Italy struggles to please all

July 30, 2004

The UK is not alone in trying to find the best way to fund and carry out research. The Times Higher looks at how other countries are tackling the problem.

Italy's universities and research institutes protested at the creation earlier this year of the Instituto Italiano di Technologia (IIT).

With an annual budget of €100 million (£66 million) and headquarters in Genoa, it was presented by the Berlusconi Government as the new nerve-centre of Italian research, "Italy's MIT".

But objectors argue that, given Italy's chronic shortage of resources, the money would be better spent on revitalising the best existing facilities.

Figures show that research and development spending in the state and private sectors combined has slipped to 0.7 per cent of gross domestic product, compared with 0.9 per cent in 2001 and a European average of 2 per cent. Government promises in 2001 that the proportion would rise to 1 per cent in 2006 and 2 per cent in 2008 appear unlikely to be fulfilled.

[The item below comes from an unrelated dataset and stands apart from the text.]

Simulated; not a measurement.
{"formula": "Ni3TeSe", "space_group": "P2_1/m", "property": "orbital make-up of the electronic states", "method": {"name": "r²SCAN, with Löwdin's projections of the states", "program": "our DFT code", "known_error": "In our tests on 61 crystals, our DFT code and VASP agreed within 0.05 eV on a centre and 1 point on a share nine times in ten, but another choice of orbitals often changes a share by 10 to 60% of itself, and typically moves a centre by 0.1 eV, or by 0.3 for an early metal's d and 0.7 for a metal's p."}, "notes": ["Our DFT code projects the states on free atoms' orbitals, made orthogonal by Löwdin's method, and our own script averages over energy, so counts and shares are approximate.", "A shell's centre is the mean energy of the middle 80% of its filled states, over all its element's atoms, and its marks are the means around their 10% and 90% points. Its count includes its share of the bonds, so a formally empty shell has one too.", "Energies are from the Fermi level, and states are counted down to −12 eV, or −17 for Te 5s, Te 5p and Se 4p. A shell may have gaps between its marks, so its centre is a mean and needn't be a level. Weight in a distant band can pull a mark far out, and the centre too.", "Densities of states are of both spins, and are converged to about 5%, except beside narrow peaks and in dips. Those at the Fermi level are averaged over about 0.1 eV, so beside a steep edge they take in its tail.", "The rest of the states lies in shells that aren't named, such as most elements' outer s, or in no orbital, as between the atoms. Most metals' empty p shells aren't projected on, so their neighbours' counts and shares take in part of that weight.", "These states are calculated without spin–orbit coupling, which would split Se 4p and Te 5p.", "The remaining notes are on the crystal's structure and ground state.", "r²SCAN can give a metal moments that are too large, or that the real one lacks, and can choose the wrong order."], "values": {"filled_shells": {"Ni 3d": {"electrons_per_atom": 8.9, "centre_eV": -2.1, "lower_mark_eV": -4.1, "upper_mark_eV": -0.9}, "Te 5s": {"electrons_per_atom": 1.8, "centre_eV": -12.49, "lower_mark_eV": -13.4, "upper_mark_eV": -7.1}, "Te 5p": {"electrons_per_atom": 4.3, "centre_eV": -4.53, "lower_mark_eV": -6.9, "upper_mark_eV": -1.3}, "Se 4p": {"electrons_per_atom": 4.6, "centre_eV": -5.25, "lower_mark_eV": -7.2, "upper_mark_eV": -1.7}}, "states_at_the_fermi_level_per_eV_per_atom": 0.6, "mean_states_per_eV_per_atom_in_ranges_from_the_fermi_level": {"−1.5 to 0 eV": 1.27, "−0.3 to 0 eV": 0.52, "0 to 0.3 eV": 0.91, "0 to 1.5 eV": 0.52}, "shares_at_the_fermi_level_percent": {"Ni 3d": 66, "Te 5p": 15, "Se 4p": 12, "Te 5s": 1, "the rest": 6}, "states_at_the_fermi_level_per_eV_per_atom_of_its_element": {"Ni 3d": 0.66, "Te 5s": 0.022, "Te 5p": 0.45, "Se 4p": 0.35}}, "structure": {"cell": {"a": 5.923, "b": 3.663, "c": 7.354, "beta": 90.49}, "sites": [["Ni", "2e", 0.0147, 0.25, 0.3797], ["Ni", "2e", 0.3134, 0.25, 0.6343], ["Ni", "2e", 0.9839, 0.25, 0.8657], ["Te", "2e", 0.7109, 0.25, 0.1207], ["Se", "2e", 0.7203, 0.25, 0.6157]], "relaxed_in": "r²SCAN", "starting_structure": "a calculated one, made by putting other elements into a structure from the Materials Project or the Crystallography Open Database and relaxing it with the learned potential PET-OMat"}, "ground_state": {"method": "r²SCAN", "program": "our DFT code", "energy_above_hull_meV_per_atom": 61, "magnetic_order": "antiferromagnetic"}, "notes_on_the_results": {"notes": ["Within 1.5 eV of the Fermi level the density of states, per eV and atom and averaged over about 0.1 eV, is highest (2.37) at the lower end of that range. Within 1.5 eV of the Fermi level it is lowest (0.068) at the upper end of that range."]}, "run_times": {"this_property": ["Our DFT code, r²SCAN single point with density of states (20 atoms, 150 k-points, 972-point k-mesh for the density of states, spin-polarised): 4.0 min on 16 vCPUs (AMD EPYC)."]}}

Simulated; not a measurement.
{"formula": "Pd21Ge8", "space_group": "I4_1/a", "property": "lattice thermal conductivity", "of": {"temperature_K": 600}, "method": {"name": "the phonons' Boltzmann equation with three-phonon, four-phonon and isotope scattering but none by electrons, and wave-like tunnelling between branches, on forces from r²SCAN", "program": "The DFT code, phono3py 4.13 and FourPhonon 1.3, with our own scripts for the force constants", "known_error": "In our tests near 300 K, some in PBEsol, crystals that were too anharmonic for this method or had imaginary modes came out at 0.3 to 4 times the measured value."}, "notes": ["In r²SCAN the crystal has no gap, or one of under 0.1 eV. Heat that electrons carry, which is most of a good metal's, is left out, and so is their scattering of phonons. In our test, InAs, InSb and black phosphorus, whose calculated gaps are under 0.1 eV, came within 13% of their measured conductivities. Cu, TiC and θ-TaN came within 15% of the lattice's part in published calculations that have that scattering, but W was 4 times as high. Al was about 2 to 3.5 times as high as published even without it. TiN, HfN, TaC and NbC, which were checked for their high values, were 4 to 9 times as high as published lattice parts.", "An element's sites are numbered in the order in which the structure lists them.", "The supercells' electrons are smeared by 0.2 eV, which weakens any anomaly that comes from the Fermi surface.", "Wavevectors q are in the reciprocal axes of the conventional cell. After ≡ comes the shortest equivalent one."], "caution": "Some of these results are doubtful; see the notes after them.", "structure": {"origin_choice": 2, "cell": {"a": 13.143, "c": 10.067}, "sites": [["Pd", "4a", 0, 0.25, 0.125], ["Pd", "16f", 0.0143, 0.03, 0.1359], ["Pd", "16f", 0.0533, 0.3394, 0.7281], ["Pd", "16f", 0.0821, 0.3575, 0.3462], ["Pd", "16f", 0.0911, 0.0032, 0.4274], ["Pd", "16f", 0.2023, 0.4724, 0.1384], ["Ge", "16f", 0.0958, 0.3737, 0.9713], ["Ge", "16f", 0.0968, 0.0468, 0.677]], "relaxed_in": "r²SCAN", "starting_structure": "a calculated one from the Materials Project"}, "values": {"conductivity_W_per_m_K": null}, "ground_state": {"method": "r²SCAN", "program": "dft", "energy_above_hull_meV_per_atom": 0, "magnetic_order": "none"}, "notes_on_the_results": {"notes": ["The conductivity isn't settled, since in displacements as large as thermal motion's at 600 K the cubic forces are 30.3% of the harmonic ones, and we trust force constants of the lattice at rest only up to 30%. The fitted force constants give no imaginary phonon.", "Its phonons' widths are on average 13.1% of their frequencies, where we trust this perturbation theory only up to 8%. The solution itself came to 0.66 W/(m K), as a mean over directions. That and the figures below may be far off, and count as no values. In our tests, crystals that were too anharmonic mostly came out at 0.4 to 0.9 times their measured conductivities, but CuI at 4 times. The force constants were fitted to the forces in 36 randomly displaced supercells, without the long-range forces of Born charges, which need a gap.", "By direction, the solution came to 0.68 W/(m K) in the plane of a and b, and 0.63 along c.", "The heat capacity is 2.73 MJ/(m³ K). In displacements as large as classical thermal motion's, the cubic forces are 30% of the harmonic ones. The strongest bonds set that figure, which says little of a loosely held atom. Over all the modes, most of which carry little heat, the phonons' widths are on average 13.1% of their frequencies. Four-phonon collisions make 27% of the scattering of those that carry the heat.", "Half of the heat is carried by phonons below 29 cm⁻¹, and nine tenths below 123, in a spectrum that reaches 245. Half is carried by free paths of over 2.2 nm, in modes that hold 0.48% of the heat capacity. Half is carried by phonons that are faster than 1.6 km/s, and half by those that live longer than 1.4 ps. These medians follow whichever modes still carry the heat, so more scattering can raise them.", "By frequency, in steps of 20 cm⁻¹ from zero, the shares of the heat are 34, 27, 12, 7, 6, 4, 3 and 3%, with 5% above 160. By branch, counted from the lowest at each wavevector, the first 6 carry 26, 25, 5, 1, 4 and 3%, and the other 168 together 36%.", "These are the 8 modes with the largest shares of the heat on this mesh of 90 wavevectors, each with its number of equivalent wavevectors, its frequency, speed and lifetime, and their joint share: branch 1 at q = (1/3, 0, 0), ×4, 10 cm⁻¹, 2.0 km/s, 7.4 ps, 11.0%; branch 2 at q = (1/3, 0, 0), ×4, 16 cm⁻¹, 1.9 km/s, 6.1 ps, 7.5%; branch 2 at q = (1/3, 1/3, 1/5), ×8, 30 cm⁻¹, 2.1 km/s, 1.9 ps, 4.3%; branch 3 at q = (0, 0, 1/5), ×2, 29 cm⁻¹, 3.8 km/s, 2.3 ps, 4.1%; branch 2 at q = (1/3, 0, 1/5), ×8, 19 cm⁻¹, 1.7 km/s, 2.5 ps, 3.9%; branch 2 at q = (1/3, 1/3, 0), ×4, 26 cm⁻¹, 2.5 km/s, 2.0 ps, 3.6%; branch 1 at q = (1/3, 0, 1/5), ×8, 15 cm⁻¹, 1.5 km/s, 2.8 ps, 3.4%; branch 1 at q = (0, 0, 1/5), ×2, 13 cm⁻¹, 1.9 km/s, 6.7 ps, 2.8%. The modes nearest Γ also stand for the longer waves that the mesh misses, so their shares, and those of the lowest frequencies, depend on the mesh. The four-phonon rates are sampled at random, so the lifetime and share of a mode that is scattered mostly that way can be far off.", "It would be 8% higher without four-phonon scattering, the same with one isotope of each element, and the same by relaxation times. Tunnelling between modes gives 81% of it, or 0.54 W/(m K), which is left out of the shares of the heat above. Our own correction for the longest sound waves, which phono3py's mesh samples poorly, gives 3% of the conductivity. In grains of 100 nm, whose walls scatter every phonon, it is 0.65 W/(m K), or 98% as much. That includes 0.54 W/(m K) of tunnelling, which was calculated again with the walls' scattering added to the modes' widths. Of the heat in those grains, tunnelling aside, half is carried below 30 cm⁻¹ and nine tenths below 126, and the lowest three branches carry 55%. With tunnelling, the conductivity within such a grain is 0.67 W/(m K) along a, 0.67 along b and 0.63 along c. Tunnelling isn't calculated again for the mean values without four-phonon scattering and with one isotope of each element, but is held at 0.54 W/(m K).", "By the fitted force constants, the lowest optical mode at Γ is 37 cm⁻¹, with 80% of its kinetic energy on Pd (20% on Pd6 and 17% on Pd4) and 20% on Ge (17% on Ge1); and the lowest mode of the waves that double the cell, at the zone-boundary point q = (0, 0, 1) ≡ (1, 0, 0), is 20 cm⁻¹, moving the atoms mostly perpendicular to c, with 82% of its kinetic energy on Pd (22% on Pd6 and 18% on Pd3) and 18% on Ge (13% on Ge1). Under 40 cm⁻¹ the fit can be off by tens of cm⁻¹, and can hide a weak instability. A mode can be low because its atoms are heavy, so these shares needn't show which atom is held most loosely.", "At 600 K its phonons are strongly damped. Heat then also shifts their frequencies, which is left out, and can change the value by a third or more.", "A separate calculation of its harmonic spectrum, by frozen waves, found no imaginary mode at its own wavevectors."]}, "run_times": {"this_property": ["Drawing of randomly displaced supercells: 5 s on 4 vCPUs (Intel Xeon).", "r²SCAN single point, 40 runs: from 2.2 min (174 atoms, 16 k-points) to 15 min (290 atoms, 12 k-points) on 16 vCPUs, summing to 4.0 h.", "phono3py and FourPhonon, phonon Boltzmann transport with three-phonon scattering and randomly sampled four-phonon processes, after a fit of force constants to given forces (58 atoms, 90 three-phonon q-points): 14 min on 16 vCPUs (Intel Xeon).", "Together these used 68 vCPU-hours."]}}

State funding for research is channelled to universities and institutions such as the National Research Council (which runs research centres in many fields), the Italian Institute for Nuclear Physics and the National Authority for Alternative Energy. There is little crossover of researchers between universities and the other institutions. The resources are controlled by the ministry, and therefore by the Government.

If the state spends only 0.4 per cent of GDP, the private sector spends even less, preferring to buy patents abroad rather than investing in its own research. Many of the best young researchers go abroad. Only about 1 per cent of researchers in Italy are foreigners, compared with 33 per cent in the UK, Switzerland and Belgium.

Mario Pianta, professor of economics of innovation at Urbino University, said: "In the 1980s and 1990s, many huge state corporations were privatised and closed down their labs. The big drug companies, which once spent a great deal on research, have been taken over by multinationals that do their R&D in other countries. The chemicals industry, once a cornerstone of Italy's economy, has virtually ceased to exist."

The small spend compared with the UK or France was because the state had to spend more than 13 per cent of the budget to service a national debt of 110 per cent of GDP, Professor Pianta added.